Instantaneous velocity of an object (starting from origin) varies with time as $v=\alpha -\beta t^2$(where $\alpha$ and $\beta$ are positive constants). If $x$ and $a$ are the position and acceleration of the object as a function of time.

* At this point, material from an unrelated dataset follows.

Relaxed structures: CdBr2

In CdBr2, every Br atom was replaced by Cl or I. Each began in the structure of CdBr2, and the atoms and the lattice relaxed within its symmetry.

CdCl2 (R-3m), held on the lattice of CdBr2, relaxed in PBE+D3(BJ) (GPAW):
{"group": "R-3m", "cell": {"a": 3.994, "c": 18.886}, "sites": [["Cd", "3a", 0, 0, 0], ["Cl", "6c", 0, 0, 0.2601]]}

Then,

• A. $x=\alpha t-\frac{1}{3}\beta t^3$
• B. $x=\alpha t-\frac{1}{2}\beta t^2$
• C. $\alpha =-\beta t$
• D. Maximum positive displacement from origin $=\frac{2\alpha }{3}\sqrt{\frac{\alpha }{\beta }}$

Answer 1

Answer: (A), (D)

Maximum positive displacement from origin $=\frac{2\alpha }{3}\sqrt{\frac{\alpha }{\beta }}$

Acceleration of the object is given as
$a=\frac{dv}{dt}=\frac{d}{dt}(\alpha -\beta t^2)=-2\beta t$
For displacement we use
$v=\frac{dx}{dt}=\alpha -\beta t^2......\text{(i)}$
Integrating with proper limits, we get
$\underset{0}{\overset{x}{\int }}dx=\underset{0}{\overset{t}{\int }}(\alpha -\beta t^2)$
Or $x=\alpha t-\frac{1}{3}\beta t^3......\text{(ii)}$
At $t=0,v=\alpha$
Velocity is positive in the beginning and acceleration is negative, so the velocity will keep on decreasing until it becomes $0$ and then it reverses its direction.
Displacement in the positive direction will be maximum when $v$ becomes zero.
$0=\alpha -\beta t^2$
$\Rightarrow t=\sqrt{\frac{\alpha }{\beta }}......\text{(iii)}$
Putting this in equ. $\text{(ii)}$, we get
$x_{max}=\alpha \sqrt{\frac{\alpha }{\beta }}-\frac{1}{3}\beta {\left(\frac{\alpha }{\beta }\right)}^{3/2}$
$\Rightarrow$Maximum positive displacement from the origin
$\Rightarrow x_{max}=\frac{2}{3}\alpha \sqrt{\frac{\alpha }{\beta }}$